Securities and Exchange Board of India on Thursday directed that Ketan Sheth, accused in the multi-billion government securities (G-secs) scam, and his six entities shall not buy, sell or deal in the securities market till May 30.

A post decisional hearing has been granted to Sheth and his entities on May 27, SEBI said in a release in Mumbai.

Sheth was on Wednesday remanded to (Central Bureau of Investigation) CBI custody till May 27 in connection with the Rs 928 million Seamen's Provident Fund Organisation. He is also accused in the Rs 1.50 billion Nagpur District Central Co-operative Bank G-sec scam.

SEBI said this decision was in view of the "emergent situation with relation to irregularities seen in G-secs transactions by Home Trade and related entities and to ensure that investors in the market do not suffer losses."

+++

■ How to complete this task
Using the news report on SEBI and Ketan Sheth, answer these:
(a) Until what date are Sheth and his six entities not to buy, sell or deal in the securities market?
(b) On which day of the week was Sheth remanded to CBI custody?
(c) In whose G-secs transactions, according to SEBI, were irregularities seen?

+++

{"formula": "SnPbSSe", "sg": "Pm", "xc": "LDA", "bulk modulus K [GPa]": 41}
{"formula": "hcp rhodium metal", "case": "under an applied pressure of 6 GPa", "xc": "MEAM (force field)", "remark": "without LO-TO splitting", "maximum zone-center phonon frequency (no LO-TO splitting) [cm-1]": 333}
{"formula": "defect chalcopyrite mercury gallium selenide", "case": "+1.5% [001] uniaxial strain, lateral dimensions fixed", "xc": "PBEsol", "⟨dNN⟩ [Å]": 2.464, "shortest Ga–neighbor distance in the first coordination shell [Å]": 2.430, "maximum first-shell Ga–neighbour separation r_max [Å]": 2.436}
{"formula": "NaAuAs", "sg": "P6_3/mmc", "xc": "r2SCAN", "D_calc [g/cc]": 7.199, "⟨dNN⟩ [Å]": 2.736, "unit-cell parameter a [Å]": 4.274, "cell parameter along the c axis [Å]": 8.599, "average nearest-neighbor distance at the 3-coordinate Au site [Å]": 2.468}
{"formula": "Cd2PbP2", "sg": "P-4m2", "xc": "PBE", "D_calc [g/cc]": 6.881, "⟨dNN⟩ [Å]": 2.800, "unit-cell parameter a [Å]": 3.901, "cell parameter along the c axis [Å]": 7.831, "average nearest-neighbor distance at the 5-coordinate Cd site [Å]": 2.802}
{"formula": "LiMgAuSn", "sg": "F-43m", "xc": "LDA", "DOS within ~0.2 eV of EF [states/eV per atom]": 0.178, "avg. Fermi velocity vF [10⁵ m/s]": 8.112}
{"formula": "spinel cadmium indate", "case": "+0.75% isotropic strain within the (110) plane", "xc": "PBE", "cell volume per atom [A^3/atom]": 14.5, "lab value": "unstrained CdIn2O4 (Fd-3m): volume 13.75 Å³/atom (diffraction)"}
{"formula": "TbMn4Co3O12", "sg": "Im-3", "xc": "r2SCAN", "remark": "4f levels left out", "computed k-mesh bandgap (can be wider than the actual bandgap, values under 0.1 eV given as 0) [eV]": 0.00}
{"formula": "TiSiO4", "sg": "F-43m", "xc": "r2SCAN", "Poisson's ratio (Voigt–Reuss–Hill average)": 0.394, "polycrystalline longitudinal elastic wave velocity vl [km/s]": 9.150, "isotropic aggregate VS [km/s]": 3.824, "Debye characteristic temperature from elastic data [K]": 470.9}
{"formula": "HfTiMoN3", "sg": "P3m1", "xc": "RPBE", "formation energy per atom [eV/atom]": -1.22}
{"formula": "HfSn3O8", "sg": "C222", "xc": "SevenNet-l3i5 (machine-learned potential)", "cell volume per atom [A^3/atom]": 14.2}
{"formula": "SbBN2", "sg": "R3m", "xc": "r2SCAN", "cell volume per atom [A^3/atom]": 10.6}
{"formula": "SiGe", "sg": "P6_3/mmc", "xc": "PBE", "cell volume per atom [A^3/atom]": 18.4}
{"formula": "tantalum phosphide", "sg": "I4_1md", "xc": "r2SCAN", "bulk modulus K [GPa]": 215, "lab value": "bulk modulus 225 GPa (synchrotron XRD in a diamond anvil cell)"}
{"formula": "InGaAsCl", "sg": "R3m", "xc": "rev-vdW-DF2", "me* [m₀]": 0.54}
{"formula": "SnSiGe2", "sg": "P6_3mc", "case": "under biaxial strain of +1.6% in the (0001) plane, other dimensions fixed", "xc": "PBEsol", "DOS within ~0.2 eV of EF [states/eV per atom]": 0.042, "E_strained − E_unstrained [meV/atom]": 5.846, "mean in-plane stress σ∥ (positive = tensile) [GPa]": 2.381}
{"formula": "KAg2AsO4", "sg": "I-42m", "xc": "LDA", "formation energy per atom [eV/atom]": -1.11}
{"formula": "In5N2P2As", "sg": "I-4m2", "xc": "MACE-MPA-0 (machine-learned potential)", "cell volume per atom [A^3/atom]": 22.3}
{"formula": "Ga", "sg": "Cmce", "case": "-1% biaxial strain in the (100) plane", "xc": "SevenNet-0 (machine-learned potential)", "remark": "doubtful: it relaxed to a cell whose proportions differ from the given one's by over 8%; without LO-TO splitting", "maximum zone-center phonon frequency (no LO-TO splitting) [cm-1]": 186, "lab value": "unstrained Ga (Cmce): highest zone-centre phonon 246 cm⁻¹ (Raman scattering)"}
{"formula": "ZnCdSi", "sg": "Fmmm", "xc": "AM05", "remark": "doubtful: it includes the strain energy of another functional's geometry", "formation energy per atom [eV/atom]": 0.28}
{"formula": "trigonal magnesium antimonide", "case": "-3% isotropic strain within the (10-10) plane", "xc": "LAK", "remark": "without LO-TO splitting", "maximum zone-center phonon frequency (no LO-TO splitting) [cm-1]": 258}
{"formula": "Co2Ni5Al7", "sg": "P2/m", "case": "-1.2% isotropic strain within the (010) plane", "xc": "LDA", "DOS within ~0.4 eV of EF [states/eV per atom]": 0.501, "E_strained − E_unstrained [meV/atom]": 2.096, "mean in-plane stress σ∥ (positive = tensile) [GPa]": -2.149}
{"formula": "MgPb2O3", "case": "sheet", "xc": "PBE+D3(BJ)", "computed Eg [eV]": 2.74}
{"formula": "Li8TaO6", "sg": "R-3", "xc": "PET-OMat-S (machine-learned potential)", "frequency of the lowest Γ-point optical mode (negative values denote imaginary frequencies) [cm-1]": 182.6}
{"formula": "W7Mo", "sg": "C2/m", "case": "[010] axis strained uniaxially by +0.8%", "xc": "PBE", "maximum first-shell W–neighbour separation r_max [Å]": 2.767, "mean ε_trans [%]": -0.233}
{"formula": "YIn2N3", "sg": "P-3m1", "xc": "LDA", "formation energy per atom [eV/atom]": -0.68}
{"formula": "Mn2V2CP2", "sg": "P-62m", "xc": "PBE", "formation energy per atom [eV/atom]": -0.57}
{"formula": "Ni6BC2", "sg": "P-62m", "xc": "PBEsol", "formation energy per atom [eV/atom]": 0.10}
{"formula": "In2AlGaSSe3", "sg": "P3m1", "case": "+1.6% uniaxial strain along [1-100], other dimensions held", "xc": "PBE+D3(BJ)", "computed Eg^dir [eV]": 0.524}
{"formula": "SnSi7C8", "sg": "R3m", "xc": "PBEsol+D3(BJ)", "remark": "doubtful: it includes the strain energy of another functional's geometry", "formation energy per atom [eV/atom]": -0.07}
{"formula": "TaSnSe4", "case": "2D sheet", "xc": "r2SCAN", "DOS within ~0.2 eV of EF [states/eV per atom]": 0.243}
{"formula": "Li5PS4Cl2", "sg": "Amm2", "xc": "GW (G0W0@PBE)", "computed Eg [eV]": 4.69}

+++

■ Output for this task
(a) May 30
(b) Wednesday
(c) Those of Home Trade and related entities